§ **WORK REQUEST**: Copy out each line containing "orthorhombic" from the entries below.

Stored data:
═══

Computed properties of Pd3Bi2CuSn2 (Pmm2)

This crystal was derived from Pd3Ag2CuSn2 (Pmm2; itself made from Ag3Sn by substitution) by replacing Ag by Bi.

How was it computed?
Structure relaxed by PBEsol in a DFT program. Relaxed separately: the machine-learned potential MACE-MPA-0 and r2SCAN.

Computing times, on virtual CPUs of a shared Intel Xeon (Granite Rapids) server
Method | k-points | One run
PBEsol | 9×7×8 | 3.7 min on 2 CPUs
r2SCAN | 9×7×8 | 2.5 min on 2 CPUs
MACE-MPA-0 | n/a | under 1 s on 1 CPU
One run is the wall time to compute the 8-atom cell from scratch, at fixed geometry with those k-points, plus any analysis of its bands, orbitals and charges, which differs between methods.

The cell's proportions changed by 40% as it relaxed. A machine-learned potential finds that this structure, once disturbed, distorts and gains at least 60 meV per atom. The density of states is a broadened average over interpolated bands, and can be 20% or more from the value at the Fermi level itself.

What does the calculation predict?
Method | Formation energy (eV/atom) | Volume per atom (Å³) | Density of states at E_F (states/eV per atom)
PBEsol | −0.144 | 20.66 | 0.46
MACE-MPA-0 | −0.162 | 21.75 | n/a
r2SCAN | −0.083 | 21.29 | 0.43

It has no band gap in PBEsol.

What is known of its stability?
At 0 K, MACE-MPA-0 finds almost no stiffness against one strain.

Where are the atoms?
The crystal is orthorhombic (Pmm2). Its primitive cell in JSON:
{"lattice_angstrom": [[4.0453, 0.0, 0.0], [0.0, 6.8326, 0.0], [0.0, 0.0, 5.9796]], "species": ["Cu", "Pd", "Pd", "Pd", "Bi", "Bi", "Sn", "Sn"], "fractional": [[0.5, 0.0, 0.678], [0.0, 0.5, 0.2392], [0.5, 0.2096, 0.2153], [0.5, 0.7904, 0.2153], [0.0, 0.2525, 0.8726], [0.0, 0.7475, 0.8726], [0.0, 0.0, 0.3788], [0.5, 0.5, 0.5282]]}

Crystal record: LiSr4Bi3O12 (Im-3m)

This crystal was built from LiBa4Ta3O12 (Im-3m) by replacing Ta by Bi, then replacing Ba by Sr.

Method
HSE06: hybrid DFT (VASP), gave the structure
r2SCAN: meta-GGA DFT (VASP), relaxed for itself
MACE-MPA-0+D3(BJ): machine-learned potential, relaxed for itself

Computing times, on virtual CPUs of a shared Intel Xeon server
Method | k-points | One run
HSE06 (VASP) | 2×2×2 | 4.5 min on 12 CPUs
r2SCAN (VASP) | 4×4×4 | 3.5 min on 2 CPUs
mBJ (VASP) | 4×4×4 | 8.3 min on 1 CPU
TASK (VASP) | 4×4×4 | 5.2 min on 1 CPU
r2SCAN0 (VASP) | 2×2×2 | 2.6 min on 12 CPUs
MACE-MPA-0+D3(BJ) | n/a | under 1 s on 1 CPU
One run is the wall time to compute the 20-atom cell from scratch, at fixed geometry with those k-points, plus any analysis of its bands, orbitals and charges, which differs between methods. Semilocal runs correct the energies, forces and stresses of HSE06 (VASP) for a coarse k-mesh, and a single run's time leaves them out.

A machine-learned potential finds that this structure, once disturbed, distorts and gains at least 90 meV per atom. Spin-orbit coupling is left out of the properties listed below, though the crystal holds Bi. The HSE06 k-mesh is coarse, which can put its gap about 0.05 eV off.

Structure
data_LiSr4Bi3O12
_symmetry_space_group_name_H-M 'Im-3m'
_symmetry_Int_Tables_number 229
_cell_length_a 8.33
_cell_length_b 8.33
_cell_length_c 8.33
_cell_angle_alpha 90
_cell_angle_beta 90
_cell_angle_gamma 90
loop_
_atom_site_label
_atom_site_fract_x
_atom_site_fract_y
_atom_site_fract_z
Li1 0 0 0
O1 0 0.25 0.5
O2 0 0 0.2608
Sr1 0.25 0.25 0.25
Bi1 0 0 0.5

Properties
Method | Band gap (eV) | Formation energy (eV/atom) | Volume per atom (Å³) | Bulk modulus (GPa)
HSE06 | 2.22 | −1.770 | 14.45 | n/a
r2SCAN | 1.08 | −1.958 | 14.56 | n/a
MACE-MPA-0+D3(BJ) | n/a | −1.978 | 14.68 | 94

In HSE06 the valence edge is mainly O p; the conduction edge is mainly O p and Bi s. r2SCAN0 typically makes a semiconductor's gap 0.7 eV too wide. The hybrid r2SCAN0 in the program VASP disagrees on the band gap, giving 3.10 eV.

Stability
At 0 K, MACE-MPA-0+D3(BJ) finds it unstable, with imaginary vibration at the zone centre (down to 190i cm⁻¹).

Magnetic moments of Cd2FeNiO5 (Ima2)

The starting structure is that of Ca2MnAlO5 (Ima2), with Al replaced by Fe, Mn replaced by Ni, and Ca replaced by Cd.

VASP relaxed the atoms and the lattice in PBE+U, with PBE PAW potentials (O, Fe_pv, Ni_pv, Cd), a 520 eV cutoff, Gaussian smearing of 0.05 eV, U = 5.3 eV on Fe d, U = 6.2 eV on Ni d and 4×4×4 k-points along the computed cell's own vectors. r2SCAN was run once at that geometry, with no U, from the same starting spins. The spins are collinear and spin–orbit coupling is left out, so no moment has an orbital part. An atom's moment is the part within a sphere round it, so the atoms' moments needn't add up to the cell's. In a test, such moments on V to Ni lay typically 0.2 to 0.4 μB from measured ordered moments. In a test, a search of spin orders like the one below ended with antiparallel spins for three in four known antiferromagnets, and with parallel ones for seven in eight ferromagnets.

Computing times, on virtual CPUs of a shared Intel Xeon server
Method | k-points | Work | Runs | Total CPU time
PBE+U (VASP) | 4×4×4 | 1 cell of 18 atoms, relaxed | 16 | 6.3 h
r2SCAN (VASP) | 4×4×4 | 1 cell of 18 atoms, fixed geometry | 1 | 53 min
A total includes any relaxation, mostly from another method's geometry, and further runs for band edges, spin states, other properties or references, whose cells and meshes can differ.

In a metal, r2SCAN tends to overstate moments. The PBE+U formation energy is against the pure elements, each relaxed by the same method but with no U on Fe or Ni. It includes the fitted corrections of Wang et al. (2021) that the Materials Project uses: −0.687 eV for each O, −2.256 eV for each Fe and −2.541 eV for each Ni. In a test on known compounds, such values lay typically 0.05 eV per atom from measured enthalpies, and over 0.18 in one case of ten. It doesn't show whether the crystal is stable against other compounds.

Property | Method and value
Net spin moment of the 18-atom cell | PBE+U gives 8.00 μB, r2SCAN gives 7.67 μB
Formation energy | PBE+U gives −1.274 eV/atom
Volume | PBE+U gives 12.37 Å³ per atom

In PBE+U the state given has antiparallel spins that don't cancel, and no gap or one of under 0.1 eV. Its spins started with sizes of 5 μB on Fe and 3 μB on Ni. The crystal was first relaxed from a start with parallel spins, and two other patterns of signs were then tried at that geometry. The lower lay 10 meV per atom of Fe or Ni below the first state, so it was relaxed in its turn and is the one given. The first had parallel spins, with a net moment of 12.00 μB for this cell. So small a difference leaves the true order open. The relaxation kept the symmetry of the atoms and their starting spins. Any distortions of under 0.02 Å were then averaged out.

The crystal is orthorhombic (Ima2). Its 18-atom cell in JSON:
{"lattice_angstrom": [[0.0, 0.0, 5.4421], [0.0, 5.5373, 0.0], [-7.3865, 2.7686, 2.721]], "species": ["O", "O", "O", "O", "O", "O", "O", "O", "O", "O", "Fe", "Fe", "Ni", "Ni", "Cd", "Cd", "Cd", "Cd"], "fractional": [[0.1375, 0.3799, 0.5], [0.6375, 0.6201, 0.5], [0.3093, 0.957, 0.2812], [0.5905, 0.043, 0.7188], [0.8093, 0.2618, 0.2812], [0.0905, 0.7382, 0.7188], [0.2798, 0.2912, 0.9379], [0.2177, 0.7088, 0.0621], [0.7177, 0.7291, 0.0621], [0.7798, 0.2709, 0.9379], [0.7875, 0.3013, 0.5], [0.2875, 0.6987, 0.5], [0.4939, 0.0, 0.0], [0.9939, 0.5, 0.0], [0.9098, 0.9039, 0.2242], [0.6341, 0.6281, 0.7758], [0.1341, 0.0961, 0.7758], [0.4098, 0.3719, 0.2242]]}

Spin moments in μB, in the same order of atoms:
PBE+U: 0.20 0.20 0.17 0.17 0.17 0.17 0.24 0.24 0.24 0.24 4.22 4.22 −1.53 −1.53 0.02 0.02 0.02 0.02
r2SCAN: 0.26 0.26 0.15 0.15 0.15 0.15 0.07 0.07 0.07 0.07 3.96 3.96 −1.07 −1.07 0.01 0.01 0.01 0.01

═══

§ **PROBLEM SOLUTION**:
The crystal is orthorhombic (Pmm2). Its primitive cell in JSON:
The crystal is orthorhombic (Ima2). Its 18-atom cell in JSON:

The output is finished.